Immediately after the vote, once the developer's team left the council chambers, a number of the committee members criticized Cignarale for "abusing" the legislative process, not listening to the community and threatening to derail the re-election of Councilman James B. Kraft, who represents Canton and opposes the Icon project.

"At one point he became so offensive, I don't even know how an attorney could help him," said Spector, referring to the developer's larger-than-typical lobbyist posse. "You don't abuse the system, you use the system. He abused it. He totally destroyed the process."

Although Spector voted in favor of the Icon project as a member of the Planning Commission, she said the developer's disrespect for the community and the legislative process caused her to reconsider.

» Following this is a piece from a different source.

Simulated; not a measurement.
{"formula": "C10H16Li4N2O10", "space_group": "P-1", "property": "large polarons", "method": {"name": "r²SCAN+rVV10, by Fröhlich's model and Feynman's solution of it, from the band masses, the Born charges and the vibrations at Γ, with the response to a field in r²SCAN", "program": "dft", "known_error": "In our tests on six simple semiconductors and halides, the electrons' coupling lay within 20% of the value that follows from measurements in five (listed by Devreese, arXiv:cond-mat/0004497) and was half of it in CuCl (whose measured phonon we took from memory), and holes, edges of d or f bands and compounds of Pb, Bi or Po weren't tested."}, "notes": ["Masses are in electron masses, at the polar phonons' energy from each band edge, and α is the Fröhlich coupling. The model leaves out short-range forces, which can trap a carrier whatever its α.", "Here k is in the reciprocal vectors of the cell that is given.", "The remaining notes are on the crystal's structure and ground state.", "The gap in r²SCAN+rVV10 is typically 20 to 30% too narrow, by our tests."], "caution": "The crystal's structure or ground state is in some doubt; see the notes after the results.", "values": {"electron_frohlich_coupling": 10.7, "electron_polaron_binding_meV": null, "electron_polaron_mass_m_e": null, "hole_frohlich_coupling": null, "hole_polaron_binding_meV": null, "hole_polaron_mass_m_e": null, "mean_longitudinal_polar_phonon_meV": 52}, "structure": {"cell": {"a": 5.383, "b": 8.376, "c": 8.357, "alpha": 90.74, "beta": 92.82, "gamma": 111.86}, "sites": [["Li", "2i", 0.0876, 0.3043, 0.408], ["Li", "2i", 0.1112, 0.9143, 0.3583], ["C", "2i", 0.0388, 0.0968, 0.01], ["C", "2i", 0.0261, 0.4267, 0.736], ["C", "2i", 0.1561, 0.3676, 0.877], ["C", "2i", 0.3362, 0.0141, 0.7065], ["C", "2i", 0.379, 0.1716, 0.8142], ["O", "2i", 0.0522, 0.6709, 0.389], ["O", "2i", 0.0016, 0.5682, 0.7533], ["O", "2i", 0.1125, 0.9443, 0.6292], ["O", "2i", 0.4563, 0.3236, 0.4282], ["O", "2i", 0.4692, 0.0328, 0.3025], ["N", "2i", 0.1322, 0.1875, 0.8618], ["H", "2i", -0.0658, 0.6124, 0.014], ["H", "2i", 0.1346, 0.8744, 0.9577], ["H", "2i", 0.1932, 0.1468, 0.1088], ["H", "2i", 0.3661, 0.4571, 0.8886], ["H", "2i", 0.4866, 0.2817, 0.7425], ["H", "2i", 0.6164, 0.3759, 0.4978], ["H", "2i", 0.4847, 0.2243, 0.3794], ["H", "2i", 0.5146, 0.1733, 0.9178]], "relaxed_in": "r²SCAN+rVV10", "starting_structure": "a measured one from the Crystallography Open Database"}, "ground_state": {"method": "r²SCAN+rVV10", "program": "dft", "energy_above_hull_meV_per_atom": 122, "magnetic_order": "none"}, "notes_on_the_results": {"notes": ["ε∞ is 2.48 and ε₀ is 4.27, and 1/ε∞ − 1/ε₀, as a mean over directions, is 0.170. The longitudinal polar modes that screen most lie between 12 and 199 meV. One mean stands for them only roughly.", "Electrons, at a point near k = (−0.19, 0.58, 0.49): the conductivity mass is 7.8, and α uses ⟨√m⟩² = 13. Summed over the polar modes, α is 10.67, and with a mean phonon of 52 meV the length √(ħ/2mω) is 2.4 Å. The polaron is bound by 784 meV, and its mass is 7500. With the band's anisotropy, the coupling is taken to add to the polaron's mass as α = 15.67 would in a round band. By direction and band, the masses run from about 3.3 to 52 or more, so one mass stands for them only roughly. The polaron's binding and mass count as no value, since so strongly coupled a carrier may well trap itself and hop, which a large polaron's model doesn't describe.", "Holes, at the zone-boundary point k = (0.5, 0, 0): the conductivity mass is 9.4, and α uses ⟨√m⟩² = 12. Summed over the polar modes, α is 10.46, and with a mean phonon of 53 meV the length √(ħ/2mω) is 2.4 Å. The polaron is bound by 764 meV, and its mass is 3800. With the band's anisotropy, the coupling is taken to add to the polaron's mass as α = 12.98 would in a round band. By direction and band, the masses run from about 4.3 to 29 or more, so one mass stands for them only roughly. The polaron's binding and mass are unsure, since so strongly coupled a carrier may well trap itself and hop, which a large polaron's model doesn't describe. None of these numbers for the holes counts as a value, since in r²SCAN+rVV10 another valley at Γ, or a flat stretch of the band, lies within 0.05 eV of their edge, and the model leaves that out.", "The remaining notes are on the crystal's structure and ground state.", "The crystal's relaxation moved far from the starting structure.", "Its volume ends 8% smaller than in the measured structure from which it began."]}, "run_times": {"this_property": ["r²SCAN+rVV10 finite-difference Γ-point phonons with their ground state (42 atoms, 32 k-points): 15 min on 16 vCPUs (Intel Xeon).", "r²SCAN DFPT permittivity and Born charges with their ground state (42 atoms, 32 k-points, further k-points of its own for the field's response): 25 s on 16 vCPUs (Intel Xeon).", "r²SCAN+rVV10 single point with band energies, 5 runs (42 atoms, 32 k-points): from 9 s (bands at 1 k-point) to 38 s (bands at 393 k-points) on 16 vCPUs (Intel Xeon), summing to 92 s.", "Together these used 4.5 vCPU-hours."]}}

Kraft said Cignarale had approached him as he walked into City Hall and urged him to postpone the vote.

"He said, 'I'll give you 18 stories, just tell me how you want it,'" Kraft said. "I said, 'You've got to work it out with the community.' He said, 'Then I'm going to spend $100,000 and by tomorrow, I'm going to have someone to run against you.' I said, 'Run whoever you want.'"

Greenberg said he could not comment since "he wasn't part of that conversation." Cignarale declined to comment.

Greenberg did object to council members' disapproval of the way his firm, and his boss in particular, handled the legislative process.

"I don't know how anybody could say he abused the system - My God, we went through a very extensive process to get the project where it is," Greenberg said. "The real abuse of the system occurred today.

"What happened to the traffic issue?" he asked. "Today's action just proves it was a phony issue all along."

Greenberg suggested that the council's action on the Icon proposal would give pause to other developers considering Baltimore investments.

A developer who lives in Cignal's Moorings community said the city cannot shy away from height and density.

"I'd really like to see a big building and a great building built in the area," Jim Joyce said. "I know everyone comes out of the walls like mice at these meetings, and they're always the ones who oppose it. The city is never going to dig out by converting 9-foot-wide townhouses."

Donald C. Fry, president of the Greater Baltimore Committee, expressed doubts that scuttling the Icon would cause anyone to rethink projects in the city, but he wondered aloud if it could complicate future votes for the council.

"They may be setting themselves up for more challenges," he said. "What will they do when someone says, 'Why does this have to be in my neighborhood but that didn't have to go in someone else's?'"

Canton activists were elated to finally witness the defeat of a project they came to consider a neighborhood nemesis.

"I think it shows that the democratic process ultimately prevailed," said Nancy A. Braymer, a Canton Square resident. "I hope, I really hope, that Mr. Cignarale understands that a tower in that location is just unpalatable to the community."